The funny thing is, I don’t even believe in moderation. They tell you moderation is key, but what is moderation if not another kind of hunger? Half a sandwich leaves you hungry, one episode unfinished leaves you restless, half a truth is a lie. If I am to indulge, I would rather plunge in headfirst, teeth-first, let the grease stain my fingers and the hours blur. Constant pain can only be fought with constant indulgence. At least when I’m full, I know for a brief moment I have won.
And maybe that’s why I like to imagine the phoenix, wings charred and crisp, waiting to be devoured. There is no moderation in myth. The bird burns, dies, returns, again and again. Even eternity is a binge cycle. The lion dies every time and still we press play. The sandwich is disappointing every time and still I queue again. I do not know how to be satisfied, but I am intimately skilled at being full.

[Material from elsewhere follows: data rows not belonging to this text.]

Relaxed structures: P-4m2 AlInAs2(001) [zincblende (100)] on P4/nmm LaSF(101)

4 cells of AlInAs2(001) on 2 of LaSF(101), with [010] along [10-1]; the film is strained by −2.5% and −3.1% in the plane and +2.9% along its normal. The learned potential PET-MAD placed the film on the substrate, for up to three pairs of terminations. DFT then relaxed up to 6 Å on each side of the interface, with the rest of the substrate held and the rest of the film rigid, and the same atoms of each slab alone.

The interface (16 Al, 32 As, 24 F, 16 In, 24 La and 24 S atoms), relaxed in r2SCAN+rVV10:
136
Lattice="0 8.023 0 -8.0772 0 0 0 0 57.6" pbc="T T F"
S -6.052 1.739 6.984
S -2.013 1.739 6.984
F -6.063 5.128 7.444
F -2.025 5.128 7.444
La -8.074 3.432 8.115
La -4.035 3.432 8.115
La -6.06 7.359 8.461
La -2.021 7.359 8.461
F -4.043 6.023 9.026
F -0.004 6.023 9.026
S -4.039 0.999 9.766
S -0.001 0.999 9.766
S -6.057 3.841 10.371
S -2.018 3.841 10.371
F -6.057 6.922 10.939
F -2.019 6.922 10.939
La -4.039 5.497 11.717
La 0 5.497 11.717
La -6.058 1.307 11.892
La -2.019 1.307 11.892
F -4.039 7.914 12.688
F 0 7.914 12.688
S -4.039 2.993 13.218
S 0 2.993 13.218
S -6.058 5.829 13.903
S -2.019 5.829 13.903
F -6.058 0.908 14.433
F -2.019 0.908 14.433
La -4.039 7.556 15.234
La 0 7.556 15.234
La -6.058 3.299 15.377
La -2.019 3.299 15.377
F -4.039 1.924 16.178
F 0 1.924 16.178
S -4.039 5.026 16.708
S 0 5.026 16.708
S -6.058 7.862 17.392
S -2.019 7.862 17.392
F -6.058 2.941 17.922
F -2.019 2.941 17.922
La -4.039 1.566 18.724
La 0 1.566 18.724
La -6.058 5.332 18.866
La -2.019 5.332 18.866
F -4.039 3.957 19.667
F 0 3.957 19.667
S -4.039 7.059 20.197
S 0 7.059 20.197
S -6.058 1.872 20.882
S -2.019 1.872 20.882
F -6.058 4.974 21.412
F -2.019 4.974 21.412
La -4.035 3.586 22.214
La -0.004 3.585 22.214
La -2.02 7.369 22.347
La -6.058 7.374 22.367
F -8.075 5.995 23.175
F -4.043 5.995 23.175
S -4.04 1.03 23.705
S 0 1.03 23.706
S -2.02 3.923 24.318
S -6.059 3.918 24.373
F -6.059 6.912 25.032
F -2.02 6.918 25.088
La -8.076 5.625 25.671
La -4.042 5.626 25.671
La -2.021 1.313 25.9
La -6.06 1.415 25.941
F -7.978 7.863 26.638
F -4.141 7.863 26.637
S -3.97 3.141 26.947
S -0.073 3.141 26.947
In -2.022 3.412 28.636
As -6.062 4.982 29.1
As -2.024 5.916 29.119
In -6.064 7.465 29.131
As -2.023 0.948 29.292
As -6.062 1.907 29.286
Al -3.995 5.433 30.601
Al -0.053 5.433 30.601
Al -3.995 1.426 30.696
Al -0.052 1.426 30.696
As -4.02 3.454 32.071
As -0.027 3.454 32.071
As -8.055 7.416 32.08
As -4.069 7.416 32.08
In -6.062 3.431 33.71
In -2.023 3.431 33.71
In -6.062 7.442 33.71
In -2.023 7.442 33.71
As -6.063 1.424 35.361
As -2.025 1.424 35.361
As -6.063 5.436 35.361
As -2.025 5.436 35.361
Al -4.043 1.422 36.747
Al -0.005 1.422 36.747
Al -4.043 5.433 36.747
Al -0.005 5.433 36.747
As -4.042 3.428 38.143
As -0.004 3.428 38.143
As -4.042 7.439 38.143
As -0.004 7.439 38.143
In -6.062 3.431 39.782
In -2.023 3.431 39.782
In -6.062 7.442 39.782
In -2.023 7.442 39.782
As -6.063 1.424 41.433
As -2.025 1.424 41.433
As -6.063 5.436 41.433
As -2.025 5.436 41.433
Al -4.043 1.422 42.819
Al -0.005 1.422 42.819
Al -4.043 5.433 42.819
Al -0.005 5.433 42.819
As -4.042 3.428 44.216
As -0.004 3.428 44.216
As -4.042 7.439 44.216
As -0.004 7.439 44.216
In -6.062 3.431 45.855
In -2.023 3.431 45.855
In -6.062 7.442 45.855
In -2.023 7.442 45.855
As -6.059 1.443 47.501
As -2.021 1.406 47.501
As -6.06 5.417 47.501
As -2.02 5.454 47.501
Al -4.039 1.427 48.912
Al -0.001 1.428 48.911
Al -4.04 5.44 48.911
Al 0 5.438 48.912
As -3.601 3.434 50.381
As -0.439 3.433 50.378
As -7.64 7.446 50.381
As -4.477 7.444 50.378
In -6.058 3.421 50.637
In -2.02 7.433 50.637

The strained slab of P-4m2 AlInAs2(001) [zincblende (100)] alone (16 Al, 32 As and 16 In atoms), relaxed in r2SCAN+rVV10:
64
Lattice="0 8.023 0 -8.0772 0 0 0 0 35.84" pbc="T T F"
In -2.028 3.413 6.977
In -6.066 7.425 6.978
As -2.027 0.949 7.316
As -6.066 1.867 7.317
As -6.066 4.96 7.317
As -2.028 5.878 7.317
Al -4.046 1.408 8.794
Al -0.008 1.408 8.794
Al -4.047 5.42 8.794
Al -0.008 5.42 8.793
As -4.028 3.414 10.215
As -0.026 3.414 10.215
As -8.066 7.425 10.215
As -4.064 7.425 10.215
In -6.065 3.416 11.848
In -2.026 3.416 11.848
In -6.065 7.428 11.848
In -2.026 7.428 11.848
As -6.066 1.41 13.499
As -2.028 1.41 13.499
As -6.066 5.421 13.499
As -2.028 5.421 13.499
Al -4.046 1.407 14.885
Al -0.008 1.407 14.885
Al -4.046 5.419 14.885
Al -0.008 5.419 14.885
As -4.045 3.413 16.281
As -0.007 3.413 16.281
As -4.045 7.425 16.281
As -0.007 7.425 16.281
In -6.065 3.416 17.92
In -2.026 3.416 17.92
In -6.065 7.428 17.92
In -2.026 7.428 17.92
As -6.066 1.41 19.571
As -2.028 1.41 19.571
As -6.066 5.421 19.571
As -2.028 5.421 19.571
Al -4.046 1.407 20.957
Al -0.008 1.407 20.957
Al -4.046 5.419 20.957
Al -0.008 5.419 20.957
As -4.045 3.413 22.354
As -0.007 3.413 22.354
As -4.045 7.425 22.354
As -0.007 7.425 22.354
In -6.065 3.416 23.993
In -2.026 3.416 23.993
In -6.065 7.428 23.993
In -2.026 7.428 23.993
As -6.062 1.428 25.639
As -2.024 1.391 25.639
As -6.063 5.403 25.639
As -2.023 5.44 25.639
Al -0.004 1.414 27.049
Al -4.043 5.425 27.049
Al -4.042 1.412 27.05
Al -0.003 5.424 27.05
As -3.604 3.419 28.519
As -0.442 3.418 28.516
As -7.643 7.431 28.519
As -4.48 7.43 28.516
In -6.061 3.407 28.775
In -2.023 7.418 28.775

I am not offering a solution. This is not a health guide, not a sermon. This is simply to say that gluttony, for all its teeth, is not monstrous in the way we pretend. It is ridiculous, comic, tender. It is bingeing box sets and filling online baskets and crying at cartoons until the DVD player squeals. It is eating until you’re ill and still eyeing dessert. It is wanting more from life than life ever promised to give.
And if that is sin, then I will sin again tomorrow. With a breakfast sandwich in hand, with a phoenix on the menu, with the smug certainty that if Mufasa falls one more time, perhaps this time he will stand back up.